In Singapore, food waste has risen by 40% over the past ten years to 809,000 tonnes in 2017, which represents around 140 kilos of food per person.
Accor, the largest operator of hotels in Singapore, has pledged to reduce its food waste by 30% in the same year that the Singapore Government launched the Year Towards Zero Waste.
“Singaporeans love their food, but we can no longer ignore the impact of food waste on the environment and continue to consume more and waste more than we need,” said Jessica Uekermann, General Manager Ibis Singapore on Bencoolen and Corporate Social Responsibility (CSR) Champion for Accor Singapore.
“At Accor, we want to offer our guests an authentic culinary experience with high-quality, healthy and sustainable food while reducing our food waste footprint."
“In an industry where waste is common, today’s restaurant operating model is no longer sustainable. Accor is taking the lead towards positive transformation in the food industry and we hope to inspire more Singaporeans to get on board to do their bit, whether it’s at home or when dining out.”
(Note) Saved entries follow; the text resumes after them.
DFT results

DFT (PBE) run on CuPt-ordered GaP0.5As0.5, V_P (q = 0), 28 atoms per supercell, pure elements as reference finished: formation energy = 2.18 eV
DFT (PBEsol) run on C (Fd-3m) finished: calculated band gap = 4.02 eV [experiment: band gap = 5.47 eV (diamond II)]
PW91 run on CaF2-type CoSi2, (111) face, t_film = 6.1 Å (remark: doubtful: it includes the strain energy of another functional's geometry) finished: surface energy = 1.38 J/m²
PBE+D3(BJ) run on monoclinic PbSn2O3 (P2_1/m) finished: density of states within about 0.4 eV of the Fermi level = 0.034 states/eV per atom
DFT (PBE) run on tetragonal ordered CsCl0.2Br0.8 (I4/m), (100) face, t_film = 16.9 Å finished: electron affinity = 0.78 eV
PBE+D3(BJ) run on hexagonal NbO2 (P6_3/mmc), 2D sheet, number of layers: 2 finished: work function = 7.05 eV
DFT (PBEsol) run on MoPtNi (Imm2), (100) surface, 4.0 Å film finished: density of states within about 0.2 eV of the Fermi level = 1.236 states/eV per atom
DFT (PBE) run on trigonal Pb3S2Se (P-3m1), (11-20) face, t_film = 4.2 Å finished: surface energy = 0.23 J/m²
r2SCAN meta-GGA run on SnPbSi4Ge6 (Cm), (010) surface, 6.1 Å film finished: work function = 4.92 eV
DFT (PBE) run on Ti2TaVO8 (P1) finished: density of states within about 0.4 eV of the Fermi level = 0.342 states/eV per atom, spin polarisation near the Fermi level = 83.47 %, largest spin moment on one atom = 1.323 μB, energy of mixing from TiVO4 and TiTaO4 in the Pc structure = -42.26 meV/atom
DFT (PBEsol) run on MgCdZn2O4 (P3m1), neutral O vacancy (next to 1 Mg and 3 Zn), 32-atom cell finished: mean outward shift of the defect site's first shell of neighbours = -0.049 Å, largest shift of a host atom = 0.074 Å
PBE+D3 run on 10H-PbI2, 2D sheet, number of layers: 2 finished: electron affinity = 3.90 eV
DFT (PBE) run on trigonal AgIn2 (P-3m1) finished: density of states within about 0.2 eV of the Fermi level = 0.332 states/eV per atom, mean Fermi velocity = 9.817 10⁵ m/s
DFT (PBEsol) run on monoclinic Au3Cd2 (C2/m), (001) face, t_film = 14.2 Å finished: mean distance to the nearest neighbour = 2.796 Å, distance between the film's outermost nuclei = 12.55 Å, shortest distance between two atoms = 2.723 Å
TPSS run on TiO2, (001)-oriented film, ~9 Å thick finished: ionization potential = 6.60 eV
PBE0 run on wurtzite AlN, V_Al (q = 0), calculated in a cell of 36 atoms finished: calculated widest gap near the Fermi level = 3.097 eV, calculated gap between filled and empty levels = 1.706 eV, net spin moment of the cell = 3 μB, largest spin moment on one atom = 0.475 μB [experiment: undoped AlN (wurtzite, P63mc): band gap = 6.1 eV (single crystal, 1.7 K, optical reflectance plus estimated exciton binding energy)]
DFT (PBEsol) run on triclinic CuV2O6 (P-1), v_O (q = 0) (site 3 of 3), calculated in a cell of 36 atoms finished: calculated widest gap near the Fermi level = 0.632 eV, calculated gap between filled and empty levels = 0.000 eV
PBE+D3(BJ) run on hexagonal SnReS4 (P-6m2), Se_S (next to 3 Re), 1 out of 16 finished: density of states within about 0.4 eV of the Fermi level = 0.349 states/eV per atom
DFT-LDA run on Si2CGe (R3m), neutral Ge vacancy (site 2 of 2), 32-atom cell, from the pure elements (remark: doubtful: it includes the strain energy of another functional's geometry) finished: formation energy = -0.31 eV
DFT-LDA run on orthorhombic ordered GeS0.5Se0.5 (Pmc2_1), 2D sheet, 1 monolayer finished: ionization potential = 4.87 eV [experiment: GeS0.5Se0.5 (alloy, Pnma): ionisation energy = 5.6 eV (XPS)]
MACE-MPA-0 (machine-learned potential) run on trigonal Ni6AuCu2Sn3 (P-3m1) finished: elastic constant C44 = 28.91 GPa, Poisson's ratio (Hill average) = 0.416, longitudinal speed of sound in a polycrystal = 4.285 km/s, transverse speed of sound in a polycrystal = 1.622 km/s, elastic Debye temperature = 228.1 K
r2SCAN meta-GGA run on monoclinic Ta2NbTe6 (C2/m) (remark: doubtful: it includes the strain energy of another functional's geometry) finished: formation energy = -0.45 eV per atom
DFT (PBE) run on orthorhombic TiSiO4 (Cmmm), (100) face, t_film = 9.4 Å finished: mean distance to the nearest neighbour = 1.790 Å, distance between the film's outermost nuclei = 8.766 Å, shortest distance between two atoms = 1.698 Å
SevenNet-l3i5 (machine-learned potential) run on HfSiC2 (R3m) (remark: doubtful: the cell is unstable against strain in DFT) finished: shear modulus (Hill average) = 59.91 GPa, Young's modulus (Hill average) = 160.5 GPa, elastic constant C11 = 282.4 GPa, elastic constant C12 = 116.7 GPa, elastic constant C13 = 98.22 GPa, elastic constant C33 = 305.4 GPa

As part of its Planet 21 sustainability charter, Accor has made food waste reduction a key priority and has pledged to reduce its waste by 30% to 2021. It will do this through a number of initiatives including measuring and reporting kitchen waste; reducing quantities on buffets; educating guests, partners and staff; and providing useable food items to organisations such as The Food Bank Singapore and treatsure to ensure those in need can benefit from surplus food rather than sending it to waste. In addition, the group uses sustainable seafood and local and organic food wherever possible. As a further commitment to the environment, Accor is also one of nine founding organisations to have signed on to WWF’s PACT commitment to reducing single-use plastics in Singapore.
“We need people to buy or order only what they need and to recycle any extra food to disadvantaged people because the planet can’t continue with the pressure we are putting on it at the moment,” said Romy de Graaf who founded the Save the Environment Club at the Australian International School in Singapore. “Children are very aware of the impacts of climate change, but we need adults to realise that unless they change their behaviour, we are going to ruin the planet and we won’t be able to grow enough to feed everyone.”
As part of the World Earth Day celebrations, the hotel group hosted a Love Food Not Waste event at its Sofitel Singapore City Centre to show the residents of Tanjong Pagar how to give a new life to surplus ingredients.
The hotel’s Executive Chef Jean-Charles Dubois shared useful tips on how to reinvent and reuse food leftovers.
The guest speaker at the event was seven-year-old eco warrior Romy de Graaf, who shared her vision to save the earth for future generations.
Accor has 15 hotels and 50 restaurants and bars across Singapore under the Raffles, Fairmont, Sofitel, Swissotel, Novotel, Grand Mercure, Mercure and Ibis brands, and serves close to 20,000 meals per day.